Answer these short questions using the blog post about being bad at blogging.
(a) How many blog entries does the writer report having written, and how many comments in total?
(b) What food did the writer envision serving at the party?
(c) Which store's price tag is still on the can of french onion dip?
-------- DOCUMENT SECTION --------
Okay, that's all I've got for now.

September 24, 2015

I Suck At Blogging

Philoso-Rant's Mascot
Let's face it.  I am not a good blogger.

Over the past several years, on this very blog, I've written about economics, data, math, science, philosophy, dreams, the universe, jokes, resumes, business, futurism, and The Onion.    I even wrote one article where literally every sentence was semi-randomly generated (with the help of some custom JavaScript code that I wrote), so the article was entirely different every time it was read… I've never seen anybody even attempt something like that before!

But nobody gives a flying fuck.  Total crickets.  I've written precisely 60 blog entries and have 6 comments TOTAL.  It's sad.

You can think of my blog as a party.  I had envisioned that I'd be the hip maĆ®tre d'hotel, sashaying about, serving scallops wrapped in bacon (aka, my delightfully witty blog entries) to a crowd of  high-powered and exclusive guests (my message board commenters).

But the reality seems to be that my party is on par a sub-par Marching Band / Color Guard mixer, where several attendees are wearing orthodontic headgear and others are having a depressingly passionate discussion about Boba Fett.  And instead of scallops wrapped in bacon, my posts are more like a bag of Utz potato chips and some french onion dip straight from a can, with the CVS price tag still on it, set atop a rickety card table.

So, if these words find their way to your eyeballs, then right at this very second you are attending arguably the lamest party on the Internet.  Congrats.
-------- DATASET EXCERPTS --------
Al 2.749 6.871 18.357
O 10.318 3.5 18.494
O 10.191 9.09 18.537
O 6.485 0.523 18.649
O 1.386 7.941 18.574
O 9.343 0.799 18.74
Al 10.902 1.788 18.674
Al 1.169 4.308 18.664
O 6.758 8.506 18.719
O 0.897 0.212 18.824
O 0.119 5.74 18.879
Al 9.46 5.045 19.224
Al 7.213 6.792 19.16
O 7.474 4.74 19.342
O 8.951 6.834 19.327
Al 10.704 7.43 19.279
Al 5.123 1.511 19.48
O 4.557 9.341 19.636
Al 9.482 10.29 19.656
Al 6.386 9.966 19.808
O 3.346 0.883 19.884
O 3.472 6.736 19.961
O 0.462 1.922 20.449
O 1.892 4.246 20.353
O 5.958 6.392 20.354
O 5.992 2.804 20.453
O 8 10.185 20.518
Al 0.989 0.201 20.722
Al 6.157 4.625 20.797
Al 4.854 7.763 20.756
O 2.073 9.757 20.843
O 5.572 0.352 20.886
O 9.784 4.708 20.948
O 0.114 7.474 21.005
Al 3.765 10.467 20.959
Al 2.961 5.478 21.08
O 10.459 10.367 21.074
Al 1.311 3.002 21.488
O 6.211 8.783 21.462
O 4.391 4.578 21.647
Al 6.604 1.661 21.82
Al 0.068 5.784 21.827
Al 1.669 8.176 21.777
O 3.622 8.26 22.011
Al 7.599 9.621 22.148
O 8.27 2.344 22.243
O 1.836 6.29 22.17
O 7.195 4.86 22.303
Al 8.875 4.194 22.391
O 1.007 0.477 22.531
O 2.705 2.457 22.502
O 0.455 3.987 22.64
O 3.876 10.936 22.768
Al 4.153 3.37 22.921
Al 10.614 10.247 22.869
O 7.001 0.111 23.018
O 9.072 9.084 22.994
O 5.618 2.397 23.131
O 9.796 5.939 23.101
Al 2.477 0.858 23.308
O 0.775 8.868 23.276
O 5.033 6.456 23.619
Al 4.151 7.926 23.639
Al 6.586 5.769 23.706
Al 9.287 7.467 23.763
Al 5.36 10.843 23.753
Al 8.704 1.717 23.862
O 10.007 0.539 24.185
O 9.322 3.54 24.199
O 7.588 7.174 24.194
Al 0.104 3.95 24.33
O 5.366 9.136 24.259
O 4.07 3.484 24.689
O 2.835 8.069 24.773
O 2.146 0.544 24.968
Al 5.724 2.658 25.019
Al 1.05 8.413 25.012
O 6.699 4.614 25.09
O 5.21 0.823 25.245
O 7.511 1.963 25.182
O 1.01 5.163 25.207
O 10.274 7.674 25.231
Al 6.563 8.226 25.201
O 0.595 2.594 25.347
Al 0.442 0.758 25.497

A periodic cell (Al52ClGa20In20O157Zn20, charge +3), relaxed in r2SCAN:
270
Lattice="11 0 0 0 11 0 0 0 25.6374" pbc="T T T"
O 7.512 9.517 0.22
O 0.269 9.886 0.202
Ga 8.278 3.71 0.315
In 2.496 3.879 0.492
Zn 3.548 0.58 0.729
O 5.657 7.2 0.682
Zn 7.032 0.341 0.764
Ga 5.743 5.303 0.988
In 9.367 9.061 0.964
O 8.932 5.27 1.143
In 3.538 7.487 1.087
O 5.883 3.262 1.175
In 10.918 6.117 1.21
O 1.369 7.702 1.15
O 3.845 5.296 1.369
O 9.028 2.582 1.632
Zn 10.945 2.852 1.613
O 0.393 0.931 1.696
O 3.042 2.194 1.73
O 3.319 9.902 1.744
Zn 1.427 9.626 1.813
O 0.894 4.418 2.162
O 8.75 10.573 2.373
O 6.083 0.583 2.513
O 9.499 7.575 2.502
Ga 5.94 2.407 2.751
O 6.262 5.498 2.84
Ga 10.32 0.253 2.99
Zn 8.379 5.814 2.963
O 4.075 7.579 3.121
Zn 4.269 4.789 3.248
Ga 2.862 2.054 3.538
Zn 8.948 2.858 3.523
O 0.34 9.695 3.488
O 0.78 6.645 3.683
In 4.083 9.768 3.67
O 4.554 2.904 3.925
Ga 0.847 4.783 4.048
Ga 10.551 7.991 3.967
In 7.297 10.688 4.008
O 7.121 2.918 4.089
O 9.737 4.56 4.126
Zn 2.568 7.08 4.246
In 5.902 7.109 4.216
O 10.017 1.366 4.413
O 1.497 2.952 4.36
O 5.922 9.196 4.361
O 2.931 0.45 4.49
O 2.921 5.191 4.539
O 7.846 6.597 4.93
O 2.77 8.788 5.148
Zn 1.442 10.201 5.055
O 8.654 9.847 5.33
Ga 5.969 2.596 5.598
O 6.663 0.863 5.732
Zn 0.187 2.699 5.759
O 10.482 7.98 5.785
In 8.632 4.739 5.907
O 4.924 6.719 6.047
O 0.739 4.814 6.076
In 9.531 0.451 6.294
In 2.778 4.076 6.324
O 4.308 2.454 6.528
In 8.488 8.034 6.48
Zn 3.032 0.93 6.701
O 9.46 2.722 6.715
O 6.815 3.968 6.696
O 0.527 10.696 6.652
Zn 0.253 6.505 6.795
In 3.786 8.207 6.909
O 1.615 2.393 7.126
O 4.199 10.345 7.152
Zn 5.569 5.41 7.32
O 9.254 6.12 7.406
In 6.369 10.799 7.515
O 1.639 7.7 7.605
O 6.982 8.764 7.697
Ga 0.707 9.334 7.878
O 8.428 0.414 8.046
O 3.928 4.502 8.046
In 8.086 2.544 8.418
Ga 4.41 2.684 8.542
O 6.081 1.801 8.556
O 10.062 9.059 8.697
In 0.463 2.962 8.795
O 3.362 1.117 9.017
O 4.122 8.341 8.996
O 5.676 6.279 9.067
Ga 3.89 10.25 9.07
Zn 8.902 5.508 9.213
O 1.943 9.763 9.263
O 9.64 3.712 9.402
O 0.027 1.07 9.515
Zn 2.178 7.662 9.577
In 6.318 8.208 9.633
O 5.725 10.347 9.681
In 9.415 10.889 9.888
Cl 7.034 4.268 10.009
Zn 1.729 0.478 10.108
O 1.703 3.912 10.098
Ga 4.555 5.293 10.205
O 8.29 7.107 10.23
Ga 9.958 7.959 10.229
O 4.434 3.414 10.348
O 0.4 6.872 10.334
Zn 6.18 1.17 10.47
O 8.138 1.443 10.504
O 3.12 6.437 10.742
Ga 2.882 3.004 11.267
O 9.775 9.426 11.354
In 1.206 5.374 11.623
O 2.18 1.386 11.698
In 9.155 2.727 11.775
O 3.37 9.365 11.807
O 5.408 5.941 11.889
Ga 4.218 7.532 11.921
O 5.897 8.499 11.918
Zn 7.508 6.298 11.981
O 5.269 1.216 12.146
O 10.858 3.74 12.275
Zn 4.972 10.34 12.392
O 8.325 4.624 12.46
O 2.84 4.26 12.588
O 10.153 1.056 12.789
Ga 0.97 1.21 13.066
Ga 9.805 8.963 13.143
O 8.3 7.77 13.208
Ga 2.303 9.099 13.324
Zn 4.399 4.965 13.392
O 0.557 8.272 13.408
O 3.299 7.341 13.479
Ga 5.957 2.053 13.6
O 0.58 5.623 13.637
O 7.827 2.2 13.661
Ga 6.694 8.466 13.753
O 5.94 3.874 13.876
O 1.566 10.728 13.927
O 6.236 10.215 14.034
Al 0.067 4.013 14.106
Al 7.794 4.082 14.073
O 1.036 2.535 14.29
O 9.507 9.94 14.642
Al 0.655 6.996 14.657
In 9.313 1.064 14.797
O 9.44 3.779 14.865
O 7.494 5.596 15.039
O 3.167 9.233 15.081
O 5.761 7.628 15.212
O 5.34 1.496 15.297
O 4.167 5.703 15.318
Al 3.69 7.517 15.308
O 10.232 7.243 15.641
Al 6.173 10.958 15.641
O 2.012 6.785 15.715
Al 2.007 10.43 15.669
O 3.096 3.416 15.819
Al 5.858 5.727 15.831
O 0.685 4.275 16.038
Al 1.441 2.53 16.063
Al 2.482 5.062 16.064
Al 8.661 6.508 16.067
Al 9.864 8.984 16.12
O 7.811 0.352 16.197
O 2.285 1.012 16.292
O 10.566 1.88 16.432
Al 4.62 2.769 16.385
O 8.21 8.259 16.373
O 0.519 9.662 16.37
Al 9.828 3.566 16.679
O 5.784 4.105 16.72
O 5.549 9.777 16.785
Al 6.538 8.249 16.932
O 8.101 2.812 17.248
O 8.949 5.15 17.204
O 3.986 7.673 17.287
O 6.668 6.407 17.365
Al 7.293 4.324 17.616
O 2.758 10.171 17.676
Al 7.909 1.153 17.773
O 2.523 5.225 17.84
O 4.335 1.938 17.901
Al 4.221 9.319 17.852
Al 2.668 1.069 18.132
O 1.559 2.585 18.051
Al 1.018 9.594 18.08
Al 2.757 6.887 18.325
O 10.345 3.513 18.494
O 10.188 9.098 18.515
Al 1.184 4.3 18.644
O 1.385 7.952 18.564
O 6.507 0.54 18.655
O 9.349 0.808 18.736
Al 10.915 1.788 18.663
O 6.757 8.515 18.716
O 0.898 0.208 18.836
O 0.133 5.743 18.922
Al 7.206 6.797 19.147
Al 9.453 5.039 19.212
Al 10.702 7.447 19.242
O 7.47 4.751 19.326
O 8.957 6.839 19.331
Al 5.138 1.531 19.461
O 4.564 9.358 19.64
Al 9.486 10.297 19.646
Al 6.398 9.981 19.799
O 3.362 0.915 19.873
O 3.469 6.745 19.941
O 1.894 4.239 20.344
O 5.952 6.401 20.352
O 0.458 1.914 20.463
O 5.981 2.819 20.462
O 8.008 10.183 20.524
Al 0.992 0.196 20.726
Al 4.848 7.779 20.746
Al 6.151 4.633 20.785
O 5.579 0.366 20.883
O 9.76 4.697 20.942
O 2.105 9.773 20.857
Al 3.791 10.516 20.948
Al 2.964 5.476 21.048
O 0.12 7.473 20.985
O 10.473 10.332 21.068
Al 1.314 3.001 21.488
O 6.202 8.789 21.473
O 4.377 4.586 21.664
Al 6.579 1.67 21.829
Al 0.042 5.756 21.817
Al 1.694 8.196 21.773
O 3.61 8.208 22.024
O 1.805 6.292 22.12
O 8.25 2.345 22.246
Al 7.59 9.63 22.152
O 7.183 4.866 22.291
Al 8.849 4.177 22.39
O 2.692 2.456 22.521
O 1.006 0.454 22.55
O 0.45 3.998 22.635
O 3.888 10.94 22.772
Al 4.136 3.379 22.947
Al 10.612 10.227 22.868
O 6.993 0.116 23.035
O 9.065 9.076 22.996
O 9.763 5.938 23.075
O 5.594 2.392 23.156
Al 2.481 0.846 23.321
O 0.769 8.833 23.266
Al 6.581 5.775 23.69
O 5.013 6.431 23.663
Al 4.138 7.905 23.653
Al 9.259 7.455 23.758
Al 5.355 10.84 23.789
Al 8.685 1.7 23.856
O 9.993 0.525 24.18
O 9.311 3.533 24.205
O 7.563 7.183 24.214
Al 0.085 3.947 24.326
O 5.327 9.127 24.264
O 4.042 3.469 24.726
O 2.819 8.033 24.794
O 2.168 0.532 24.989
Al 5.694 2.619 25.048
Al 1.025 8.357 25.005
O 6.708 4.624 25.068
O 7.502 1.968 25.178
O 0.974 5.163 25.221
O 10.257 7.623 25.224
Al 6.521 8.237 25.213
O 5.205 0.803 25.298
O 0.597 2.578 25.33
Al 0.444 0.726 25.468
--------
**SOLUTION TO THIS TASK:**
(a) 60 blog entries and 6 comments in total.
(b) Scallops wrapped in bacon.
(c) CVS.